Musk finally unveiled the official concept Monday afternoon, to media hoopla worthy of the Segway's introduction, after teasing the idea of a magnetically propelled something-or-other for the past year
Called Hyperloop, it would entail sleek pods that travel within low-pressure tubes that are nearly airless. The pods would hover on a cushion of air, floating above thin skis of a custom metal alloy; air sucked in from an intake in front of the pod would be compressed and ejected beneath to levitate it above the metal sleeve of its tube. Electromagnets would zap the craft forward at high speeds -- some would say “ludicrous speed,” in the words of the classic film “Spaceballs.”
Sound crazy? That’s what Daryl Oster said as well.
"At first I thought, yeah, this is the craziest thing I’ve ever heard of,” Oster, the CEO of California company ET3, told Fox Business.
He was talking of the general concept of magnetic levitation, yet that and Musk's ideas are not all that far fetched after all. Indeed, Oster's company is already hard at work making a similar concept work.
Mr. Oster, meet the competition.
Musk is the uber-brainy genius who invented PayPal, privatized outer space through SpaceX and finally made electric cars a commercial force through his company Tesla Motors.

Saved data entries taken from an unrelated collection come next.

Calculations on a (112̄0)-oriented surface of BaPd₂Ge (space group P6₃/mmc, #194) (6.6 Å thick layer) with DFT-HSE06 yield a density of states within about 0.2 eV of the Fermi energy of 0.440 states/eV per atom.
Calculations on Ta₂WMo (space group P4/mmm, #123) with DFT-r2SCAN yield a density of states within about 0.2 eV of the Fermi energy of 0.723 states/eV per atom and a Fermi-surface average of vF of 6.417 10⁵ m/s.
Calculations on a (110)-oriented surface of CaLa₄Zn₅ (space group P4/mmm, #123) (10.4 Å thick layer) with BLYP yield a density of states within about 0.2 eV of the Fermi energy of 0.845 states/eV per atom.
With DFT-PBEsol, we obtain for a (0001)-oriented film of Cu₂Sn₃ (thickness ≈ 13 Å) a density of states within about 0.2 eV of the Fermi energy of 0.514 states/eV per atom.
With DFT-PBEsol, we obtain for a (110)-oriented surface of Sc₃Ru₂Al (space group P4/mmm, #123) (4.6 Å thick layer) (remark: doubtful) a density of states within about 0.2 eV of the Fermi energy of 0.639 states/eV per atom.
Calculations on a (110)-oriented surface of Ca₄ZnAl (space group P4/mmm, #123) (7.8 Å thick layer) with DFT-PBEsol (remark: doubtful) yield a density of states within about 0.2 eV of the Fermi energy of 0.834 states/eV per atom.
With DFT-PBEsol, we obtain for a (100)-oriented film of LuAu₃ (thickness ≈ 7 Å) (remark: doubtful) a density of states within about 0.2 eV of the Fermi energy of 0.367 states/eV per atom.
Calculations on the (001) surface of MnCoPt2Ni2 (space group P2/m) (12.7 Å film) with DFT (LDA) yield a density of states within about 0.2 eV of the Fermi energy of 1.212 states/eV per atom, a spin polarization around the Fermi energy of -11.27 % and a largest atomic spin magnetic moment of 3.408 μ_B.
Calculations on Sc₅Sb₄Se (space group Immm, #71) with DFT-PBEsol yield a density of states within about 0.2 eV of the Fermi energy of 0.271 states/eV per atom, a shear modulus (VRH average) of 42.13 GPa, an E_VRH of 106.4 GPa, a VRH Poisson's ratio of 0.263, a vL (polycrystal) of 4.839 km s⁻¹ and a transverse wave speed cT in a polycrystalline solid of 2.745 km s⁻¹.
Calculations on TiRh2Al (space group I4/mmm) with DFT-HSE06 yield a density of states within about 0.2 eV of the Fermi energy of 0.234 states/eV per atom and a Fermi-surface average of vF of 7.119 10⁵ m/s.
With HISS, we obtain for the (101) surface of Ta3WRu2 (space group P4/mmm) (12.0 Å film) a density of states within about 0.2 eV of the Fermi energy of 0.465 states/eV per atom.
With optB88-vdW, we obtain for a (100)-oriented film of SrScIn (approximately 7 Å thick, indexed in the ordered unit cell, with Sn on the outermost In sites) a density of states within about 0.2 eV of the Fermi energy of 1.021 states/eV per atom.
Calculations on a (101̄0)-oriented surface of PdAgSn₂ (space group P3̄m1, #164) (10.8 Å thick layer) with HSE03 yield a density of states within about 0.2 eV of the Fermi energy of 0.491 states/eV per atom.
With DFT-r2SCAN, we obtain for Mg₂Ga₂Al₃ (space group C2/m, #12) a density of states within about 0.2 eV of the Fermi energy of 0.263 states/eV per atom.
With AM05, we obtain for the (100) surface of CaMgGa3 (space group I-4m2) (6.3 Å film) (remark: doubtful: the cells may differ in a second way, such as a distortion that only some of them made, so their differences needn't come from the stated change) a density of states within about 0.2 eV of the Fermi energy of 0.675 states/eV per atom.
Calculations on a (101̄0)-oriented surface of hcp barium metal (11.3 Å thick layer) with DFT-PBEsol yield a density of states within about 0.2 eV of the Fermi energy of 1.719 states/eV per atom.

In a blog post at the car company's website, he detailed the concept -- after a long night spent dotting I's and crossing T's.
It was born from frustration at his state’s plan to build a bullet train that he called one of the most expensive per mile and one of the slowest in the world.
“It would be great to have an alternative to flying or driving, but obviously only if it is actually better than flying or driving,” Musk wrote. The Hyperloop concept is that option, he said, a fifth mode of transportation after planes, trains and automobiles (and boats).
He detailed the concept for the Hyperloop in a PDF accompanying his blog post, which explores the entire concept, from concrete pylons to the solar panels that would power the system. He's even pinned down the number of passengers per pod (28) and the estimated cost of a one-way ticket ($20 -- not bad). Indeed, Musk envisions a system that would be somewhat self-sustaining.
“The Hyperloop can generate far in excess of the energy needed to operate,” he wrote, thanks to solar panels lining the top of the steel tube.
Oh, and one more thing: There's no sonic boom with Hyperloop. According to "Businessweek," which interviewed Musk ahead of his announcement, the pods could in theory travel at high speeds without breaking the sound barrier.
“The pod can go just below the speed of sound relative to the air,” Musk said.
After all the hype, however, Hyperloop is still just hot air. Musk has publicly stated that he is too busy to explore the concept himself, instead releasing the idea into the public domain to see what others will do with it. It's up to Oster and others to turn the idea into reality.
And for his part, Oster believes "maglev" transportation is very much real.
“It’s literally space travel on Earth,” he said.